Just contributing my version of the same function, which also works for unbalanced cases where the totals in each stage are not the same. (In other words: where flows stop at different stages.) The previous version would only expect final nodes to be in the final stage.

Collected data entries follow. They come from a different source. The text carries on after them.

{"compound": "ordered Mg0.25Cd0.75Te", "space_group": "P-43m", "system": "start: r²SCAN, carriers: electrons", "method": "G₀W₀@r²SCAN, with spin-orbit coupling where it matters, averaged at 300 K", "mean electron mass by G0W0 [mₑ]": 0.14}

Calculations on Pm-3m TbMg(110) on R-3c Ga2O3(01-12) with r2SCAN+rVV10 (remark: this method failed a lab check: work of separation) yield an interfacial work of separation of 2.68 J/m^2.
Formula  Symmetry  System  Theory  Remark  Result
ordered Ga<sub>0.4</sub>Al<sub>0.6</sub>  C2/m  In<sub>Ga</sub>, 1 of 12 replaced  PBE+D4  doubtful: it includes the strain energy of another functional's geometry  substitution energy 0.6 eV
A-La<sub>2</sub>O<sub>3</sub>  -  P<sub>O</sub> (4-fold site), 1 of 18 replaced  GGA-PBE  -  net spin moment of the cell 1 μB; largest spin moment on one atom 0.420 μB
delta-WN  P-6m2  (11-20) surface, 8.6 Å film  r²SCAN+rVV10  -  density of states within about 0.2 eV of the Fermi level 0.454 states/eV per atom
ordered Sc<sub>0.8</sub>In<sub>0.2</sub>N  R-3m  -  GGA-PBEsol  -  formation energy -1.6 eV per atom
In<sub>4</sub>GaP<sub>2</sub>As<sub>3</sub>  R3m  -  PET-OMat-S (machine-learned potential)  -  formation energy -0.2 eV per atom
Cd<sub>2</sub>ZnS<sub>2</sub>Se  I-4m2  (100) face, 4.1 Å slab  rev-vdW-DF2  doubtful: it includes the strain energy of another functional's geometry  surface energy 0.4 J/m²
ZnNi<sub>3</sub>O<sub>4</sub>  R-3m  -  r²SCAN  -  largest spin moment on one atom 1.569 μB
YGa<sub>2</sub>AlN<sub>4</sub>  P3m1  -  PET-MAD-S 1.6 (machine-learned potential)  -  volume 13 Å³ per atom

DFT results

We ran r²SCAN on CaMgIr₄ in #216 and found that its N(E_F) with SOC is 0.88 per eV per atom and its cohesive energy with SOC is 5.28 eV atom⁻¹.

We ran r²SCAN on Ta2TeSe2 in P21/m and found that its N(E_F) with SOC is 0.34 per eV per atom.

When BaMgSn6 in P4/mmm is calculated with r²SCAN, the N(E_F) with SOC is 0.56 per eV per atom.

When LaNi₄Sn in #65 is calculated with r²SCAN, the N(E_F) with SOC is 0.83 per eV per atom.

When La3YSn12 in P4/mmm is calculated with r²SCAN, the N(E_F) with SOC is 0.66 per eV per atom.

When Fr₂InAmI₆ in #225 is calculated with r²SCAN+rVV10, the N(E_F) with SOC is 0.54 per eV per atom.

When BaZn₂Sn₂ in #139 is calculated with r²SCAN, the N(E_F) with SOC is 0.28 per eV per atom.

We ran r²SCAN on YMgPt₂P₂ in #194 and found that its N(E_F) with SOC is 0.30 per eV per atom and its cohesive energy with SOC is 4.98 eV atom⁻¹.

We ran r²SCAN on PdSnTe in #29 and found that its N(E_F) with SOC is 0.16 per eV per atom.

We ran r²SCAN on L21 Rh₂MnSn and found that its N(E_F) with SOC is 0.30 per eV per atom.

We ran r²SCAN on Sc₄ZnSnN₂ in #187 and found that its N(E_F) with SOC is 0.58 per eV per atom.

We ran r²SCAN on HfTa₂Al₂ in #127 and found that its N(E_F) with SOC is 0.49 per eV per atom and its cohesive energy with SOC is 5.95 eV atom⁻¹.

We ran r²SCAN+rVV10 on EuAu3(CN)6·3H2O in P63/mcm and found that its N(E_F) with SOC is 0.28 per eV per atom.

We ran r²SCAN on VPtGa in #65 and found that its N(E_F) with SOC is 0.44 per eV per atom.

When RhGe₂Te₂Se₂ in #12 is calculated with r²SCAN+rVV10, the N(E_F) with SOC is 0.31 per eV per atom.

We ran r²SCAN on ZrCuAuIn in #216 and found that its N(E_F) with SOC is 0.33 per eV per atom.

When HfNi₂Pt in #123 is calculated with r²SCAN, the N(E_F) with SOC is 0.17 per eV per atom and the cohesive energy with SOC is 5.82 eV atom⁻¹.

We ran r²SCAN on CaAu₂Al₂ in #129 and found that its N(E_F) with SOC is 0.40 per eV per atom.

When Ba₃Ga₂Sn₄ in #12 is calculated with r²SCAN, the N(E_F) with SOC is 0.50 per eV per atom.

When ScZrPt₂ in #63 is calculated with r²SCAN, the N(E_F) with SOC is 0.51 per eV per atom and the cohesive energy with SOC is 6.19 eV atom⁻¹.

When Ca₈Ir₂Cu in #8 is calculated with r²SCAN, the N(E_F) with SOC is 0.46 per eV per atom and the cohesive energy with SOC is 3.20 eV atom⁻¹.

We ran r²SCAN on YPtCuSn₂ in #119 and found that its N(E_F) with SOC is 0.36 per eV per atom.

We ran r²SCAN on La2Pt3P in Fmmm and found that its N(E_F) with SOC is 0.28 per eV per atom and its cohesive energy with SOC is 5.73 eV atom⁻¹.

We ran r²SCAN on Ba2Cu2SbO6 in C2/m and found that its N(E_F) with SOC is 0.38 per eV per atom.

We ran r²SCAN+rVV10 on Ba₂AuInTe₅ in #36 and found that its N(E_F) with SOC is 0.18 per eV per atom.

When Pt3Au3Te8 in R-3m is calculated with r²SCAN+rVV10, the N(E_F) with SOC is 0.49 per eV per atom.

When InZr₄Te₈ in #166 is calculated with r²SCAN+rVV10, the N(E_F) with SOC is 0.36 per eV per atom.

We ran r²SCAN on SrNiSnGe₂ in #107 and found that its N(E_F) with SOC is 0.37 per eV per atom.

We ran r²SCAN on TaPt₂Zn₂ in #65 and found that its N(E_F) with SOC is 0.34 per eV per atom and its cohesive energy with SOC is 4.64 eV atom⁻¹.

When Zr₆TaIn₅ in #65 is calculated with r²SCAN, the N(E_F) with SOC is 0.63 per eV per atom.

We ran r²SCAN+rVV10 on La8Sb5As in I-4 and found that its N(E_F) with SOC is 1.11 per eV per atom.

When Y6PtS5 in C2/m is calculated with r²SCAN, the N(E_F) with SOC is 0.31 per eV per atom and the cohesive energy with SOC is 5.81 eV atom⁻¹.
| Formula | Space group | System | Theory | Result | experiment |
|---|---|---|---|---|---|
| Li<sub>2</sub>AgPb | F-43m | - | GGA-PBEsol | volumetric mass density 7.545 g/cc; ⟨d<sub>NN</sub>⟩ 2.865 Å; a 6.616 Å; mean bond length between the Pb site and its 8 nearest neighbours 2.865 Å | a = 6.678 Å (Li2EX series) |
| ordered Sc<sub>0.5</sub>Al<sub>0.5</sub>N | P3m1 | -1.2% biaxial strain in the (0001) plane | PET-OMAD-S (machine-learned potential) | V/N 12 Å³ per atom | - |
| hexagonal close-packed zirconium | - | at 6 GPa | PET-OMAD-S (machine-learned potential) | V/N 21 Å³ per atom | Zr (P63/mmc) at ambient pressure: volume 23.28 Å³/atom (diffraction) |
| Ni<sub>3</sub>Hf<sub>2</sub>S<sub>2</sub> | R-3m | - | r²SCAN | N(E) within ~0.2 eV of E<sub>F</sub> 0.593 states/eV per atom; G<sub>Hill</sub> 62.37 GPa; VRH-averaged elastic modulus E 163.9 GPa; elastic tensor component C<sub>11</sub> 205.6 GPa; elastic tensor component C<sub>12</sub> 92.35 GPa; elastic tensor component C<sub>13</sub> 116.0 GPa | - |
| zinc-blende CdTe | F-43m | +3.6% biaxial strain in the (001) plane, other dimensions held | GGA-PBE | CBM effective mass 0.04 m_0 | unstrained CdTe (zincblende, F-43m): electron mass 0.11 m_e (300 K) |
| NbAl<sub>2</sub> | P6/mmm | - | r²SCAN | N(E) within ~0.2 eV of E<sub>F</sub> 0.597 states/eV per atom; average v<sub>F</sub> 4.328 10⁵ m/s; direction-averaged ω<sub>p</sub> 4.784 eV; in-plane Drude plasma frequency 4.688 eV; free-carrier plasma energy in the c direction 4.972 eV; product of resistivity and electron mean free path, averaged over directions 11.37 10⁻¹⁶ Ω m² | - |
| wurtzite copper(I) iodide | P6<sub>3</sub>mc | - | revTPSS | computed smallest direct gap 1.494 eV | CuI (F-43m): band gap 3.0 eV |
| strontium hexaboride | Pm-3m | - | GGA-PBEsol | G<sub>Hill</sub> 111.8 GPa; VRH-averaged elastic modulus E 269.4 GPa; elastic tensor component C<sub>11</sub> 427.1 GPa; elastic tensor component C<sub>12</sub> 14.56 GPa; elastic tensor component C<sub>44</sub> 72.32 GPa; Hill-averaged Poisson ratio 0.205 | - |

make_data_sankey_new <- function(data) {
  "%nin%" <- Negate('%in%')

  data$x <- NA

  for (i in 1:length(data$node)) {
    if (data$node[i] %nin% data$next_node) {
      data$x[i] <- 1
    }
  }

  for (i in 1:length(data$node)) {
    if (data$node[i] %in% data$next_node) {
      data$x[i] <- data$x[match(data$node[i], data$next_node)] +1
    }
  }

  sankey_data2 <- data %>%
    mutate(next_x = x + 1)

  final_nodes <- sankey_data2 %>% 
    dplyr::filter(next_node %nin% node) # last nodes regardless of stage

  final_rows <- tibble(
    node = final_nodes$next_node,
    value = final_nodes$value,
    total = final_nodes$value,
    x = final_nodes$next_x,
    next_node = NA,
    next_x = NA
  )

  bind_rows(sankey_data2, final_rows)  %>% 
    group_by(x, node) %>% 
    mutate(total = sum(value))
}